__Directions__
Range to output from the entries below: the line containing "W 8.307 7.832 2.023" through the line containing "W 11.073 0.035 6.539". Set it down exactly, ends included, nothing else.
********
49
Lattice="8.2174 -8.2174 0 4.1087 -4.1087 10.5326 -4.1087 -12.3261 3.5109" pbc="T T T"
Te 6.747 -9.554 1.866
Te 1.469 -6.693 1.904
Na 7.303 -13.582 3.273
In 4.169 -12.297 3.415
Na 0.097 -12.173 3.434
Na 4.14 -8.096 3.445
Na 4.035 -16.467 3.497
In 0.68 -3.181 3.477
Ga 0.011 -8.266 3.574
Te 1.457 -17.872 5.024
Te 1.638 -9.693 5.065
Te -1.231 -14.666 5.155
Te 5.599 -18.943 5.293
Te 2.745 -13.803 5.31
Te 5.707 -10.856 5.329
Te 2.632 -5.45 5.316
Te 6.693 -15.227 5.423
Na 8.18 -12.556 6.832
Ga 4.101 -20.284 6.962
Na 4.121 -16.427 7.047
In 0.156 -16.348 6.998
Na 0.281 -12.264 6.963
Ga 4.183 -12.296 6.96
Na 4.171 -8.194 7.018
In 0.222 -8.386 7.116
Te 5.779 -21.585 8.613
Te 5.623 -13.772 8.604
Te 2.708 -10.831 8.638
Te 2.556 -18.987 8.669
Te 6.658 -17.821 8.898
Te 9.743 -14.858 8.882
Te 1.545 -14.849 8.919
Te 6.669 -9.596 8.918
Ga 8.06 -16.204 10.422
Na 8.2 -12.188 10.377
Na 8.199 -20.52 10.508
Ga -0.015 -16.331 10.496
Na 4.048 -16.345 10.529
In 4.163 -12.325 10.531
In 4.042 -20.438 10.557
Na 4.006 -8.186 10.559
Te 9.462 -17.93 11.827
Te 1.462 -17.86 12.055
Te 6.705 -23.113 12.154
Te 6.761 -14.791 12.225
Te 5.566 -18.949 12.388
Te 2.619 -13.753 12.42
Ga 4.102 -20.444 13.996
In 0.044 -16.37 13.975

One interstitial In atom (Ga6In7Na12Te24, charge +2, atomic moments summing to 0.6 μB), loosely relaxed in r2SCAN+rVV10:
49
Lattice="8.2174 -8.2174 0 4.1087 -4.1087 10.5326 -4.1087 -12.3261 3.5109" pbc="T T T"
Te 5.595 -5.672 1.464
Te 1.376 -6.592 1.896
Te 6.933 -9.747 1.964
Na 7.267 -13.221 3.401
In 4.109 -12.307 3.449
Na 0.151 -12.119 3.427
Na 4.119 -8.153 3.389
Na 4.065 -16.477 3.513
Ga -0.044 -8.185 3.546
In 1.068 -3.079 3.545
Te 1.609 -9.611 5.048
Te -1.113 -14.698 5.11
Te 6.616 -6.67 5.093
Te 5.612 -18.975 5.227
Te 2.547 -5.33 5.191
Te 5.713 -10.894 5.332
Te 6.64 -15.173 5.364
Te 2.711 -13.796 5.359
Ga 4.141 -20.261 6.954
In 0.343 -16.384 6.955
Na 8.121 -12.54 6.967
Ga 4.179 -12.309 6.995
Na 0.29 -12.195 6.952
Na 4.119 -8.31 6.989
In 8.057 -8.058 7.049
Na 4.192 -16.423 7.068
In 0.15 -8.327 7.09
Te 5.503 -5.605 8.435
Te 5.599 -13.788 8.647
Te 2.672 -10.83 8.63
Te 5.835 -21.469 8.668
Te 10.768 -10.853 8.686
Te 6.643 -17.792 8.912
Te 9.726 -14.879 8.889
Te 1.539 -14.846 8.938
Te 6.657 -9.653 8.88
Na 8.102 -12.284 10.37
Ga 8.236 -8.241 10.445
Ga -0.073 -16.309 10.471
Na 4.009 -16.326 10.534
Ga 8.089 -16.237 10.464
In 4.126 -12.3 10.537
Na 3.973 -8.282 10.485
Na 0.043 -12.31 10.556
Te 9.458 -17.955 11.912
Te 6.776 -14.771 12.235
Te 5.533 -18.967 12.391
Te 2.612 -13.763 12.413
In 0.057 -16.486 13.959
********
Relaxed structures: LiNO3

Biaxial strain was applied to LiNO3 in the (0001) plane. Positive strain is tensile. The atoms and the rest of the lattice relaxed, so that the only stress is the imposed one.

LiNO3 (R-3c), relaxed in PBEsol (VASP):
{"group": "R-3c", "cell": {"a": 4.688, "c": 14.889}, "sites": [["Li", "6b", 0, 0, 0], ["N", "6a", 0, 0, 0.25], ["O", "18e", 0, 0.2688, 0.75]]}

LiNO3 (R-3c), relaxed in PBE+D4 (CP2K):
********
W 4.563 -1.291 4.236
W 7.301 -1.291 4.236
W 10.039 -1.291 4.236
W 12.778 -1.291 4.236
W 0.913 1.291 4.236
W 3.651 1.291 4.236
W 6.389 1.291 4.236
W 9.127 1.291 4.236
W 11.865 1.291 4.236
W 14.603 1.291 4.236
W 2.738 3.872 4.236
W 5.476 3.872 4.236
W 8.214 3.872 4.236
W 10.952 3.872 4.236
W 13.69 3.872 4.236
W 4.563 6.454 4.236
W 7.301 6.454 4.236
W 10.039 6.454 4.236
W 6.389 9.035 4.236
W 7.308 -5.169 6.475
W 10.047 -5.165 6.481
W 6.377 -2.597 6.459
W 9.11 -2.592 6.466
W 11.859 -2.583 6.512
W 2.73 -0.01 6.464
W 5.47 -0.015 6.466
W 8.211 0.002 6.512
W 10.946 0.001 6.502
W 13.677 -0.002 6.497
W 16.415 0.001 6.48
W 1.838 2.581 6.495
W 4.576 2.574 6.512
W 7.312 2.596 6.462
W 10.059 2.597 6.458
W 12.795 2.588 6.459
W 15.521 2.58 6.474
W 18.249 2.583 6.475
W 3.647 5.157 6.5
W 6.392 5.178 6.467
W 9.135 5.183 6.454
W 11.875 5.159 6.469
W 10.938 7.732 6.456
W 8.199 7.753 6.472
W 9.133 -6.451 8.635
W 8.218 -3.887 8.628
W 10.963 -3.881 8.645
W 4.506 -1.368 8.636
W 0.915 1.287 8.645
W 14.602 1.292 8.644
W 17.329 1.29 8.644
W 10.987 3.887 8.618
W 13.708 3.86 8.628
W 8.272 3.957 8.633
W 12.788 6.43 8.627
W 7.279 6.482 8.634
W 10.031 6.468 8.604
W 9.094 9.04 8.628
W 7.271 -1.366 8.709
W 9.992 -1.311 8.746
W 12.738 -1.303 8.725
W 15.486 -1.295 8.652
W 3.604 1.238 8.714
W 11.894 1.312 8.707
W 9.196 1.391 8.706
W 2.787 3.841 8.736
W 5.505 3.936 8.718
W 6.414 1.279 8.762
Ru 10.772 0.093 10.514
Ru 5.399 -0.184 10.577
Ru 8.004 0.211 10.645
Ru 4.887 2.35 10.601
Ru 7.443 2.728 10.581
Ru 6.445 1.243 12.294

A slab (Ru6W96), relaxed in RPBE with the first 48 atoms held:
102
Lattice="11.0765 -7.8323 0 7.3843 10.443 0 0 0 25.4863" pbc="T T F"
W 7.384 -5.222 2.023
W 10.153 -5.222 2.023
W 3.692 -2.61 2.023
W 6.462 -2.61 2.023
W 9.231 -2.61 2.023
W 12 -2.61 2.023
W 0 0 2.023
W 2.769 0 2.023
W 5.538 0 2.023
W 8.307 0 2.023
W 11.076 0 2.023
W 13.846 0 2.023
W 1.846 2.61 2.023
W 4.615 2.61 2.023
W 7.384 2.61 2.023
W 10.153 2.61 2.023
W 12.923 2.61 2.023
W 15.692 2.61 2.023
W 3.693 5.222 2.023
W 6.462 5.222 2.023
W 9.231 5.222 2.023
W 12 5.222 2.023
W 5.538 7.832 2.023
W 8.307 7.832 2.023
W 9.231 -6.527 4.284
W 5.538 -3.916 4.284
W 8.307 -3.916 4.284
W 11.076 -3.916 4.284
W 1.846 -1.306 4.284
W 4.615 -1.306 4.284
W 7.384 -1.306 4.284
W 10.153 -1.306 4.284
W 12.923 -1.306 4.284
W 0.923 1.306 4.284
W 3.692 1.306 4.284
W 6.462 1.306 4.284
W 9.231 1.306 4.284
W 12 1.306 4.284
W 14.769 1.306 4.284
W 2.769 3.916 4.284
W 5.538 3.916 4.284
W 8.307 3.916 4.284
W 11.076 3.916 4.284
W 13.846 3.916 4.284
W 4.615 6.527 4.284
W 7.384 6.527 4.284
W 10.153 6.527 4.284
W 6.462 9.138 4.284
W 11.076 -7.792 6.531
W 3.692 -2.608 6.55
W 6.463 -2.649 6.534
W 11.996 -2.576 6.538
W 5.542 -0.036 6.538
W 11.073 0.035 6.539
********
__Answer to this task__
W 8.307 7.832 2.023
W 9.231 -6.527 4.284
W 5.538 -3.916 4.284
W 8.307 -3.916 4.284
W 11.076 -3.916 4.284
W 1.846 -1.306 4.284
W 4.615 -1.306 4.284
W 7.384 -1.306 4.284
W 10.153 -1.306 4.284
W 12.923 -1.306 4.284
W 0.923 1.306 4.284
W 3.692 1.306 4.284
W 6.462 1.306 4.284
W 9.231 1.306 4.284
W 12 1.306 4.284
W 14.769 1.306 4.284
W 2.769 3.916 4.284
W 5.538 3.916 4.284
W 8.307 3.916 4.284
W 11.076 3.916 4.284
W 13.846 3.916 4.284
W 4.615 6.527 4.284
W 7.384 6.527 4.284
W 10.153 6.527 4.284
W 6.462 9.138 4.284
W 11.076 -7.792 6.531
W 3.692 -2.608 6.55
W 6.463 -2.649 6.534
W 11.996 -2.576 6.538
W 5.542 -0.036 6.538
W 11.073 0.035 6.539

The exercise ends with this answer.